Southam's Opportunity to Advance its Theory of the Case

The entirety of Southam's next contention consists of the following sentence: “Southam was entitled to have [its] fact based theory of his case go to the jury.” The contention is forfeited for lack of any analysis or a single citation to the appellate record. (City of Lincoln v. Barringer (2002) 102 Cal.App.4th 1211, 1239, fn. 16; Miller v. Superior Court (2002) 101 Cal.App.4th 728, 743 [failure to cite to the record waives the claim of error].)


“Fallacy” in Referring to Other Owners of the Project

Southam claims mathematical errors favored nearby landowners at his expense. The argument contains no legal analysis or legal authority in support and is therefore forfeited. (In re S.C., supra, 138 Cal.App.4th at p. 408; City of Lincoln v. Barringer, supra, 102 Cal.App.4th at p. 1239, fn. 16.)
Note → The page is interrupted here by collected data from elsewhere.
* monoclinic ZrTiSe₄ (zirconium titanium selenide) (P2/m, #10), Zn-for-Ti substitution, 1 in 4: DFT-LDA density of states within about 0.4 eV of the Fermi energy 0.358 states/eV per atom
* Ba8Te2SeSI4 (Immm): r2SCAN meta-GGA mean Se–neighbor distance (6 nearest neighbors) 3.341 Å
* orthorhombic intermetallic Ti₃Ga₅ (Pmmm, #47): r2SCAN meta-GGA density of states within about 0.4 eV of the Fermi energy 0.476 states/eV per atom
* orthorhombic intermetallic MnFe₄Pt₃Ni₄ (Pmmm, #47), neutral Ni vacancy defect (next to 6 Fe, 2 Ni and 4 Pt), 48-atom cell, from the pure elements: r2SCAN meta-GGA defect formation enthalpy ΔH_f 1.72 eV
* Ag2SnSiTe4 (Fmm2), Al substituting for Sn, 1 in 4: HSE06 hybrid DFT calculated largest eigenvalue gap in the neighborhood of the Fermi level 0.301 eV, calculated HOMO-LUMO gap 0.000 eV
* trigonal intermetallic PdNi₂Ag₃In₉ (P3m1, #156), neutral In vacancy defect (next to 3 Ag, 6 In, 1 Ni and 1 Pd), 45-atom cell, from the pure elements: r2SCAN meta-GGA defect formation enthalpy ΔH_f 1.02 eV
* IrZnGa4 (I4/mcm), neutral Ga-on-Ir antisite, 24-atom cell: r²SCAN+SOC density of states within about 0.4 eV of the Fermi energy 0.355 states/eV per atom
* hexagonal Ba₅Al₅P (barium aluminum phosphide) (P6̄m2, #187), neutral P on the Al site (6-fold site), 44-atom cell, from the pure elements: r2SCAN meta-GGA defect formation enthalpy ΔH_f -0.39 eV
* monoclinic intermetallic Fe₃Co₄Ni₅ (P2/m, #10), Pt-for-Ni substitution (site 1 of 3), 1 in 10: DFT-LDA (remark: doubtful: it includes the strain energy of another functional's geometry) substitutional energy -0.03 eV
* orthorhombic Ti₂VSi₃ (titanium vanadium silicide) (Amm2, #38), (010) surface, 9.3 Å film: PET-MAD-S 1.6 (machine-learned potential) surface formation energy 2.34 J/m2
* Sc2S2Se (Immm), Ti substituting for Sc, 1 in 18: r2SCAN meta-GGA net spin magnetic moment per cell 1 μ_B, maximum spin magnetic moment on a single atom 0.806 μ_B
* GaS2 (P-1), sheet, 3 layers: rVV10 cleavage energy E_cl 0.36 J/m2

Allocation of 11.18 Percent of the 4 Percent of AGI to Southam

Finally, Southam asserts his Fifth Amendment right to just compensation was undermined by “Central Valley's allocation of 11.18% of 4% of the AGI” to him. The assertion is forfeited for lack of meaningful analysis or any citation to the appellate record. (City of Lincoln v. Barringer, supra, 102 Cal.App.4th at p. 1239, fn. 16; Miller v. Superior Court, supra, 101 Cal.App.4th at p. 743.)


The judgment is affirmed. Central Valley Gas Storage LLC shall recover its costs on appeal. (Cal. Rules of Court, rule 8.278(a)(1) & (2).)


We concur: HULL, Acting P. J. RENNER, J.